Verification-based approaches offer a more sustainable path forward precisely because they do not depend on technological superiority. The ability to explain complex ideas in conversation requires genuine understanding, something that cannot be faked simply by using better software. As AI tools become more sophisticated, the fundamental test remains unchanged: does the student understand what they submitted?
The approach also addresses a fairness problem that has emerged as institutions rush to adopt AI detection tools. These programs frequently generate false positives, flagging work that students wrote themselves. International students whose English follows non-standard patterns, students with certain writing styles, and students who happen to phrase ideas in ways that resemble AI output all face the risk of unfair accusation. A verification system gives honest students a straightforward way to demonstrate their knowledge rather than forcing them to prove a negative.
Showemimo holds an MBA from Hult International Business School in Boston and is currently pursuing his Doctor of Business Administration at the University of the Potomac. He is an IEEE Senior Member. His research focuses specifically on how universities can adapt their academic integrity systems to function in an environment where AI writing tools are ubiquitous and constantly improving.
The pilot projects testing his Multi-Modal Verification Framework are generating data about what works in practice versus theory. Faculty members report on how long verification sessions actually take, what types of questions most effectively assess student understanding, and how students respond to the process. That feedback loop allows the framework to evolve based on real classroom conditions rather than abstract principles.
“Everyone is asking how to catch students using AI. I think that is the wrong question,” Showemimo explains. “AI tools will only get better and harder to detect.

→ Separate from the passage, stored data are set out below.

Computed values

compound, space group, system, method, remark, result, experiment
Sr2AgO2I, R-3m, -, vdW-DF, -, elastic constant C33 79.42 GPa; elastic constant C44 13.97 GPa; isotropic Poisson ratio (VRH) 0.319; isotropic aggregate VP 3.844 km s⁻¹; transverse sound velocity vt of the polycrystalline aggregate 1.981 km s⁻¹; Debye temperature derived from elastic moduli 221.3 K, -
Ge3Si2C, Cm, -2% biaxial strain in the (001) plane, r2SCAN meta-GGA, -, maximum first-shell C–neighbour separation r_max 2.024 angstrom; relative change in the (001) interplanar spacing 1.191 %, -
Ca2MgNi4Al3, P-4m2, -0.8% uniaxial strain along [001], PET-OMAD-S (machine-learned potential), -, V/N 16.9 A^3/atom, -
monoclinic Cu2SiS3, -, +3% biaxial strain in the (001) plane, GGA-PBEsol, -, V/N 17.7 A^3/atom, -
ZnGa2SnN4, Pm, -, GGA-PBEsol, -, V/N 12.4 A^3/atom, -
HfPtSSe3, Cm, -, rev-vdW-DF2, -, V/N 22.4 A^3/atom, -
Sn3SeTe2, P-3m1, +0.5% uniaxial strain along [0001], GGA-PBEsol, -, wavenumber of the lowest-lying optical phonon at the Brillouin zone centre (negative if imaginary) 28.51 cm⁻¹, -
ordered Cd0.5Zn0.5Te, Aem2, -, bond-order (force field), -, V/N 30.5 A^3/atom, -
Cd2Pd6B, Fm-3m, -, mBEEF, -, V/N 14.9 A^3/atom, -
Sc5In4Tl, P4/mmm, -, PET-OMAD-S (machine-learned potential), -, V/N 21.7 A^3/atom, -
ScHfZr2N4, P2/m, -, DFT-LDA, -, density of states within about 0.2 eV of the Fermi energy 0.273 states/eV per atom, -
Mg2LuWO6, C2/m, -, r2SCAN meta-GGA, -, V/N 11.7 A^3/atom, -
ordered Cs0.5Rb0.5H, P4/mmm, -2.4% biaxial strain in the (110) plane, PBEsol+D3(BJ), -, theoretical bandgap 2.57 eV, -
Ti2Zr2Se7Te, Pm, -, vdW-DF2, doubtful: it includes the strain energy of another functional's geometry, ΔHf -1.12 eV per atom, -
In2GaTeSe2, Cm, -, r²SCAN+D3(BJ), -, average electron effective mass 0.12 m_0, -
Ba3NiO4, R-3c, -, r2SCAN meta-GGA, -, cell parameter a 7.827 angstrom; cell parameter along the c axis 16.67 angstrom; D_calc 6.023 g/cm^3; average nearest-neighbour interatomic distance 2.276 angstrom; distance from barium to the closest atom in its first coordination shell 2.733 angstrom; maximum first-shell Ba–neighbour separation r_max 2.872 angstrom, -
Ta3WTi2C6, P-3m1, +0.5% uniaxial strain along [11-20], r2SCAN meta-GGA, -, V/N 10.7 A^3/atom, -
Co5CuAl6, Cmmm, -, HSE06 hybrid DFT, doubtful, ΔHf -0.48 eV per atom, -
CoPdNi4, C2/m, +1.5% uniaxial strain along [100], GGA-PBEsol, -, theoretical bandgap 0.00 eV, -
beta-SnSe, -, at 1 GPa, r²SCAN+rVV10, -, cell parameter a 4.224 angstrom; lattice parameter b 11.64 angstrom; cell parameter along the c axis 4.195 angstrom; D_calc 6.366 g/cm^3; average nearest-neighbour interatomic distance 2.701 angstrom; distance from selenium to the closest atom in its first coordination shell 2.701 angstrom, "SnSe (orthorhombic, Pnma) at ambient pressure: density = 6.179 g/cm³ (300 K)"
CO2, R-3c, -, r²SCAN+rVV10, -, V/N 13.5 A^3/atom, "CO2 (Pa-3): volume = 14.82 Å³/atom (150 K, diffraction)"
LaIrGa2, Cmcm, -, PET-OMat-S (machine-learned potential), -, V/N 21.2 A^3/atom, -
V2MoO6, P-31m, -, HSE03, -, V/N 10.1 A^3/atom, -
HfTiNi2Cu2In2, I-4, -, r2SCAN meta-GGA, -, "density of states within about 0.4 eV of the Fermi energy 0.495 states/eV per atom; E_rel (reference: P-4m2 ordering, 100% unlike pairs) 124.5 meV atom⁻¹", -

The right question is, how do we verify that students actually learned something? If we focus on that, it does not matter what tools they used along the way.”
That perspective represents a significant shift from how most institutions have approached the problem. Rather than treating AI as a cheating tool to be blocked and detected, the verification framework accepts AI as a permanent feature of the educational landscape and focuses instead on ensuring that students develop genuine understanding regardless of what tools they use in the process.
The broader question facing higher education is whether existing academic integrity systems can adapt quickly enough to meet a challenge that emerged seemingly overnight. The plagiarism detection infrastructure that institutions built over twenty years assumed a relatively stable technological environment. That assumption no longer holds, and universities are searching for approaches that will remain viable even as AI capabilities continue to advance at an accelerating pace.